- **Work instruction**
Quote the records below word for word, please, from the very first line through the one that contains "HSE06 hybrid DFT gives Ti(Ta)", and nothing beyond it.

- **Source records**
_ _ _ _ _
HSE06 hybrid DFT gives Va(Zn)^0 in Sr2ZnGeN [P-1, #2] (30-atom cell) a N(E) within ~0.4 eV of E_F of 0.104 states/eV per atom.
r2SCAN meta-GGA predicts that Cd3Y3PtCu2 [P-62m] has a N(E) within ~0.4 eV of E_F of 0.756 states/eV per atom.
HSE06 hybrid DFT gives Ti(Ta) (10-fold site) in Ta2Si (ditantalum silicide) [Pnma, #62] (1 in 16) a N(E) within ~0.4 eV of E_F of 0.268 states/eV per atom.
r2SCAN meta-GGA predicts that a neutral Nb vacancy in TiNbGa6 [P4/mmm] (32-atom cell) has a N(E) within ~0.4 eV of E_F of 0.277 states/eV per atom.
HSE06 hybrid DFT predicts that Va(Ti)^0 (site 3 of 3) in Ti4Ni2P3 [Amm2, #38] (36-atom cell) has a N(E) within ~0.4 eV of E_F of 0.407 states/eV per atom.
rVV10 predicts that Ge substituting for Sn (site 1 of 2) in MoReSn2S8 [P1] (1 in 6) has a N(E) within ~0.4 eV of E_F of 0.370 states/eV per atom.
r²SCAN+rVV10 gives MgSnIn4S8 [R3m, #160] a N(E) within ~0.4 eV of E_F of 0.161 states/eV per atom.
r2SCAN meta-GGA gives Ru(Al)^0 (next to 6 Al, 4 Cu and 4 Ru) in Ru2Co2CuAl5 [P4/mmm, #123] (40-atom cell) a N(E) within ~0.4 eV of E_F of 0.459 states/eV per atom.
N12 gives Au(Pd) in BaPd2P [I4_1/amd, #141] (1 in 16) a N(E) within ~0.4 eV of E_F of 0.337 states/eV per atom.
HSE06 hybrid DFT predicts that V4CrRh [P2/m, #10] has a N(E) within ~0.4 eV of E_F of 0.448 states/eV per atom.
vdW-DF-cx gives Sr2NiCuP2 [P-6m2, #187] a N(E) within ~0.4 eV of E_F of 0.442 states/eV per atom.
mBEEF predicts that Va(Ta)^0 (17-fold site) in Ta3GeN [Cmcm, #63] (30-atom cell) has a N(E) within ~0.4 eV of E_F of 0.453 states/eV per atom.
DFT-LDA predicts that Pb(Al) (next to 2 Al and 6 Au) in La2Au7Al3 [P2/m, #10] (1 in 6) has a N(E) within ~0.4 eV of E_F of 0.444 states/eV per atom.
rMS-RPBEl predicts that Va(Nb)^0 (14-fold site) in Ta2Nb2W7Mo [P3m1, #156] (36-atom cell) has a N(E) within ~0.4 eV of E_F of 0.558 states/eV per atom.
r2SCAN meta-GGA gives Va(Pd)^0 in Ti2Pt2Pd [P4/mbm, #127] (30-atom cell) a N(E) within ~0.4 eV of E_F of 0.671 states/eV per atom.
vdW-DF3-opt2 gives Sc3S2 [R-3m, #166] a N(E) within ~0.4 eV of E_F of 0.823 states/eV per atom.
DFT (PBEsol) predicts that Tl substituting for Al in SrRhAl4Si2 [P4/mmm] (1 in 16) has a N(E) within ~0.4 eV of E_F of 0.253 states/eV per atom.
DFT (PBEsol) predicts that PuGe3 [Pm-3m, #221] (remark: not the ground state) has a N(E) within ~0.4 eV of E_F of 1.473 states/eV per atom, a spin polarization near the Fermi level of 59.88 % and a largest atomic spin magnetic moment of 4.562 μ_B.
DFT-LDA gives Cu2C3S3 [P-1] a N(E) within ~0.4 eV of E_F of 0.237 states/eV per atom.
DFT (PBEsol) gives Al(B) (site 3 of 4) in FeCo2NiB4 [Pm, #6] (1 in 16) a N(E) within ~0.4 eV of E_F of 0.374 states/eV per atom.
r²SCAN-L gives Hf2ZnC [R-3m, #166] a N(E) within ~0.4 eV of E_F of 0.410 states/eV per atom.
r2SCAN meta-GGA predicts that SrAu6Ga2 [C2/m, #12] has a N(E) within ~0.4 eV of E_F of 0.327 states/eV per atom.
rSCAN predicts that CsCl-type AgCd has a N(E) within ~0.4 eV of E_F of 0.248 states/eV per atom.
r²SCAN+SOC predicts that anticotunnite dimagnesium silicide has a N(E) within ~0.4 eV of E_F of 0.169 states/eV per atom.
tetragonal CrRb₂F₅ (#123) (+3% isotropic strain within the (001) plane) was studied in LDA, where its magnetic moment per atom equals 0.0 μB/atom.
monoclinic HgTlCsS₂ (#13) was studied in PET-OMAD-S (machine-learned potential), where its formation energy equals -0.6 eV atom⁻¹.
alpha-PbO2-type germania was studied in MACE-MPA-0+D3(BJ) (machine-learned potential), where its average volume per atom equals 9 Å3/atom. In the lab, GeO2 (P42/mnm) shows a volume of 9.21 Å³/atom (diffraction).
Within PET-MAD-S 1.6 (machine-learned potential), monoclinic Sn₃CdPb₂Se₆ (#12) is found to have an average volume per atom of 28 Å3/atom.
trigonal ordered WS₁.₂₅Se₀.₇₅ (#156) (P = 1.5 GPa) was studied in rVV10, where its average volume per atom equals 19 Å3/atom.
monoclinic In₂CdCu₂Se₃S₂ (#8) was studied in HSE06, where its calculated Eg^dir equals 0.956 eV and its hole conductivity effective mass (directional harmonic mean) equals 0.374 m_e.
Within HSE06+D3, 3R-molybdenum disulphide is found to have an average volume per atom of 18 Å3/atom. As measured, it has a volume of 17.68 Å³/atom (diffraction).
fergusonite LuNbO4 (C2/c) (+1% biaxial strain in the (001) plane) was studied in HSE06, where its average volume per atom equals 12 Å3/atom.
_ _ _ _ _
- **Finished task**
HSE06 hybrid DFT gives Va(Zn)^0 in Sr2ZnGeN [P-1, #2] (30-atom cell) a N(E) within ~0.4 eV of E_F of 0.104 states/eV per atom.
r2SCAN meta-GGA predicts that Cd3Y3PtCu2 [P-62m] has a N(E) within ~0.4 eV of E_F of 0.756 states/eV per atom.
HSE06 hybrid DFT gives Ti(Ta) (10-fold site) in Ta2Si (ditantalum silicide) [Pnma, #62] (1 in 16) a N(E) within ~0.4 eV of E_F of 0.268 states/eV per atom.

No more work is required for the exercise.